From the languid opening of "25," which takes all the time necessary to become a song, after a long opening from a 70s Comedy Drama. Slow hypnotic as only a "Seventeen Seconds" of the third millennium could be, punctuated by a light piano like a shadow on a carpet of synthesizers. In my opinion, it's a great piece and immediately sets the tone for the entire album. Here the guitars are used to create layers of chords rather than melodic lines and the synthetic drumming becomes the protagonist. Exactly as in "Haus Proud," equally doom and dreampop, deliberately fragmentary and fragmented. Two doses of New Order era Movement, a dash of Bad Seeds and the ghost of Martin Hannett sitting at the mixer recomposing the collage. The reassuring jangle pop fragments completely disappear and instead post-rock suggestions advance in a disorderly manner. Where have the Girls Names we knew gone? Certainly not in "The Process," an unstable state of mind, a perplexed bass line that supports plaintive guitars. I'd say vaguely Bauhaus, perhaps for the spectral voice which becomes even more interlocutory when, in the tail, a sort of white warmth settles on the song. No melody to support the effort. And what about the gallop halfway through "The Impaled Mystique" and that very "Cure" guitar that suddenly stops for a breathless pause, just before getting lost in sweet coldwave reminiscences.

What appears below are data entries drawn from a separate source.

Simulation summary

breithauptite (nickel antimonide), (11-20)-oriented single crystal, current in the (11-20) plane at 90° to [0001], completely diffuse boundary scattering at the surfaces
functional: r2SCAN + a Boltzmann size-effect model
remark: not checked against measurements; its bulk resistivity comes from a calculation that missed its lab check
resistivity at 295 K for a film thickness of 5 nm: 17.3 uOhm cm
resistivity at 295 K for a film thickness of 10 nm: 12.8 uOhm cm
resistivity at 295 K for a film thickness of 20 nm: 10.3 uOhm cm

B3Nb2 (space group Cmcm), (010)-oriented single crystal, current in the (010) plane at 90° to [001], completely diffuse boundary scattering at the surfaces
functional: r2SCAN + a Boltzmann size-effect model
remark: not checked against measurements; its bulk resistivity comes from a calculation that missed its lab check
resistivity at 295 K for a film thickness of 5 nm: 20.0 uOhm cm
resistivity at 295 K for a film thickness of 10 nm: 15.9 uOhm cm
resistivity at 295 K for a film thickness of 20 nm: 13.7 uOhm cm

C16 copper dialuminide, (001)-oriented single crystal, current direction [100], completely diffuse boundary scattering at the surfaces
functional: r2SCAN + a Boltzmann size-effect model
remark: not checked against measurements; its bulk resistivity comes from a calculation that missed its lab check
resistivity at 295 K for a film thickness of 5 nm: 18.9 uOhm cm
resistivity at 295 K for a film thickness of 10 nm: 12.1 uOhm cm
resistivity at 295 K for a film thickness of 20 nm: 8.57 uOhm cm

In3Pd2 (space group P-3m1), (10-11)-oriented single crystal, current in the (10-11) plane at 90° to [-12-10], completely diffuse boundary scattering at the surfaces
functional: r2SCAN + a Boltzmann size-effect model
remark: not checked against measurements; its bulk resistivity comes from a calculation that missed its lab check
resistivity at 295 K for a film thickness of 5 nm: 30.9 uOhm cm
resistivity at 295 K for a film thickness of 10 nm: 21.2 uOhm cm
resistivity at 295 K for a film thickness of 20 nm: 15.7 uOhm cm

orthorhombic tungsten monoboride, (001)-oriented single crystal, current direction [100], completely diffuse boundary scattering at the surfaces
functional: r2SCAN + a Boltzmann size-effect model
remark: not checked against measurements; its bulk resistivity comes from a calculation that missed its lab check
resistivity at 295 K for a film thickness of 5 nm: 29.4 uOhm cm
resistivity at 295 K for a film thickness of 10 nm: 22.9 uOhm cm
resistivity at 295 K for a film thickness of 20 nm: 19.6 uOhm cm

C54 TiSi2 (space group Fddd), (001) top surface, current along [110], single crystal with fully diffuse surfaces, with a the shortest axis and c the longest
functional: r2SCAN + a Boltzmann size-effect model
remark: not checked against measurements; its bulk resistivity comes from a calculation that missed its lab check
resistivity at 295 K for a film thickness of 5 nm: 17.6 uOhm cm
resistivity at 295 K for a film thickness of 10 nm: 14.4 uOhm cm
resistivity at 295 K for a film thickness of 20 nm: 12.7 uOhm cm

nickel monoboride (NiB) (space group Cmcm), (110)-oriented single crystal, current direction [001], completely diffuse boundary scattering at the surfaces
functional: r2SCAN + a Boltzmann size-effect model
remark: not checked against measurements; its bulk resistivity comes from a calculation that missed its lab check
resistivity at 295 K for a film thickness of 5 nm: 16.4 uOhm cm
resistivity at 295 K for a film thickness of 10 nm: 12.4 uOhm cm
resistivity at 295 K for a film thickness of 20 nm: 10.2 uOhm cm

Al3Ru2 (space group I4/mmm), (110)-oriented single crystal, current direction [1-10], completely diffuse boundary scattering at the surfaces
functional: r2SCAN + a Boltzmann size-effect model
remark: not checked against measurements; its bulk resistivity comes from a calculation that missed its lab check
resistivity at 295 K for a film thickness of 5 nm: 23.9 uOhm cm
resistivity at 295 K for a film thickness of 10 nm: 16.3 uOhm cm
resistivity at 295 K for a film thickness of 20 nm: 11.7 uOhm cm

Co2HfSi2 (space group I4/mmm), single-crystalline, specularity parameter p = 0, average over crystal orientations
functional: PBEsol + a Boltzmann size-effect model
remark: not checked against measurements; its bulk resistivity comes from a calculation that missed its lab check
resistivity at 295 K for a film thickness of 5 nm: 28.4 uOhm cm
resistivity at 295 K for a film thickness of 10 nm: 21.7 uOhm cm
resistivity at 295 K for a film thickness of 20 nm: 18.1 uOhm cm
resistivity at 295 K for a film thickness of 50 nm: 15.9 uOhm cm

A15 Mo3Sn (space group Pm-3n), (110) top surface, current in that plane and perpendicular to [001], single crystal with fully diffuse surfaces
functional: r2SCAN + a Boltzmann size-effect model
remark: not checked against measurements; its bulk resistivity comes from a calculation that missed its lab check
resistivity at 295 K for a film thickness of 5 nm: 25.9 uOhm cm
resistivity at 295 K for a film thickness of 10 nm: 21.7 uOhm cm
resistivity at 295 K for a film thickness of 20 nm: 19.6 uOhm cm

Rh2As (space group Fm-3m), averaged over orientations, single crystal with fully diffuse surfaces
functional: r2SCAN+SOC + a Boltzmann size-effect model
remark: not checked against measurements; its bulk resistivity comes from a calculation that missed its lab check
resistivity at 295 K for a film thickness of 5 nm: 13.4 uOhm cm
resistivity at 295 K for a film thickness of 10 nm: 9.29 uOhm cm
resistivity at 295 K for a film thickness of 20 nm: 6.98 uOhm cm
resistivity at 295 K for a film thickness of 50 nm: 5.48 uOhm cm

CPbTi2 (space group P63/mmc), (11-20)-oriented single crystal, current in the (11-20) plane at 90° to [1-100], completely diffuse boundary scattering at the surfaces
functional: r2SCAN + a Boltzmann size-effect model
remark: not checked against measurements; its bulk resistivity comes from a calculation that missed its lab check
resistivity at 295 K for a film thickness of 5 nm: 89.2 uOhm cm
resistivity at 295 K for a film thickness of 10 nm: 73.7 uOhm cm
resistivity at 295 K for a film thickness of 20 nm: 65.2 uOhm cm

LuNi2Si2 (space group I4/mmm), (101)-oriented single crystal, current direction [010], completely diffuse boundary scattering at the surfaces
functional: r2SCAN + a Boltzmann size-effect model
remark: not checked against measurements; its bulk resistivity comes from a calculation that missed its lab check
resistivity at 295 K for a film thickness of 5 nm: 34.4 uOhm cm
resistivity at 295 K for a film thickness of 10 nm: 27.3 uOhm cm
resistivity at 295 K for a film thickness of 20 nm: 23.7 uOhm cm

CaNi2P2 (space group I4/mmm), averaged over orientations, single crystal with fully diffuse surfaces
functional: PBEsol + a Boltzmann size-effect model
remark: not checked against measurements; its bulk resistivity comes from a calculation that missed its lab check
resistivity at 295 K for a film thickness of 5 nm: 25.9 uOhm cm
resistivity at 295 K for a film thickness of 10 nm: 19.9 uOhm cm
resistivity at 295 K for a film thickness of 20 nm: 16.6 uOhm cm
resistivity at 295 K for a film thickness of 50 nm: 14.6 uOhm cm

face-centered cubic iridium, (110)-oriented single crystal, current direction [1-10], completely diffuse boundary scattering at the surfaces
functional: r2SCAN + a Boltzmann size-effect model
resistivity at 295 K for a film thickness of 5 nm: 7.31 uOhm cm
resistivity at 295 K for a film thickness of 10 nm: 6.03 uOhm cm
resistivity at 295 K for a film thickness of 20 nm: 5.32 uOhm cm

The new sound of Girls Names thus strongly veers in favor of a slow psychedelic delirium and an almost daring experimentalism. The musicality is partially compromised and the guitar progressions that made the band famous in the past are just a memory. A sort of "almost immobility" reigns. For example, at the opening of the second side, the slow march of "Fragments of a portrait" is direct evidence. An "ambient" carpet of percussion and guitar, of notes scattered without order as if they were shards on a floor. Cathal's singing first becomes a recitation and then disappears definitively, far in the echo. Sublime in this regard is the epic title track that distills the elements present throughout the album and drags them without haste into a six-minute, melancholic and irresistible crescendo. Almost a "Decades" many years later. Or like in the more reassuring and concluding "Karoline," chosen as the "hypothetical" leading single. Even here, the instrumental tension never wanes and the melody emerges almost reluctantly from a vaguely motorik sound carpet.

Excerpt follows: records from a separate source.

RuCs3Cl7 (P4/mbm, #127) by r²SCAN+rVV10 => largest spin magnetic moment in an atom-centered sphere 1.35 μ_B, altermagnetic stabilisation energy, min E_other − min E_AM -4.6 meV per magnetic atom
Y2Pt8B (Amm2) by r²SCAN => real part of the dielectric function at 633 nm -8.7, ε_2 at 633 nm 26
Mg3MnTe4 (Pmn21) by r²SCAN+rVV10 => hydrostatic pressure coefficient of the energy gap -31.6 meV/GPa, calculated ∂E_g/∂(ln V) 1.26 eV, calculated logarithmic volume derivative of the minimum direct bandgap 1.21 eV, logarithmic volume derivative of the magnetic moment 0.03, bulk modulus of elasticity 39.7 GPa
BiZrHf (Pnma, #62) by r²SCAN => DOS at the Fermi level (SOC included) 0.57 per eV per atom
InBr2F (Immm, #71) by r²SCAN+rVV10 => energy above the hull (EAH) 8 meV atom⁻¹, E_coh per atom 3.23 eV per atom, D_calc 4.81 g/cm3
SnMnNa2I6 (R3, #146) by r²SCAN+U+rVV10 => Mn-site μ_spin magnitude (incl. SOC) 4.62 μ_B
GaZn2Au7 (C2/c, #15) by r²SCAN => zz component of the Zn electric-field-gradient tensor in its principal axis system 1.95 ×10²¹ V/m², zinc electric field gradient (EFG) asymmetry parameter 0.70, abs(C_Q) for Zn 5.75 MHz, highest NQR transition frequency for Zn 1.60 MHz, zz component of the Ga electric-field-gradient tensor in its principal axis system 3.62 ×10²¹ V/m², gallium electric field gradient (EFG) asymmetry parameter 0.77
ZnFe5Ta4 (P4/mmm, #123) by r²SCAN => avg. Bader charge (Ta) 0.86 e, avg. Bader charge (Fe) -0.66 e, avg. Bader charge (Zn) -0.12 e
Au5Pd3La4 (Pm, #6) by r²SCAN => calculated band gap with SOC 0.00 eV
Hf3S4 (Cmmm, #65) by r²SCAN => G 54.2 GPa, modulus of elasticity 140 GPa, Poisson's ratio ν 0.29, D_calc 8.33 g/cm3, bulk modulus of elasticity 113 GPa, elastic anisotropy (universal index) 2.4
Sr2GeI6 (R-3m) by r²SCAN+rVV10 shifted to the HSE06 gap => n(0) 2.16, electronic part of the relative permittivity (ε_el) 4.68, refractive index at 589 nm 2.30, double refraction at long wavelengths 0.100, optical anisotropy Δn (589 nm) 0.139, direct absorption onset at α = 1 μm⁻¹ 3.07 eV
BaSF (C2/m, #12) by HSE => calculated E_g 3.65 eV [lab value: band gap = 2.7 eV (optical reflectance)]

The impression at the end of the album is that of not having understood much and having to listen to it again to form an idea. At a first listen, nothing remains in memory, only fragments and suggestions. But this time it's not a flaw of banality, quite the opposite. We are not in the realm of Arctic Monkeys or Editors here. With "Stains on Silence" the band has raised the bar excessively and touches its stylistic-creative peak. But then it implodes and ends up canceling its own future. A step in no particular direction thus, an inevitably concluding record. And the charm of the work lies precisely in this attempt at elevation, an extreme synthesis process that caused detachment, among the band members above all. And then from the traditional indie pop canons which made them part of a movement from which the band definitively distances itself. A one-way journey to an unknown destination that of Girls Names, I will surely miss them. "Stains on Silence" was a real flop on all levels, a "commercial suicide" Colin Newman of Wire would have said. Even if listened to very little and criticized, often without depth, the album should absolutely be recovered. It is an epitaph of the short and intense journey of Girls Names in alternative music in recent years, in my opinion, one of the few truly worth having followed.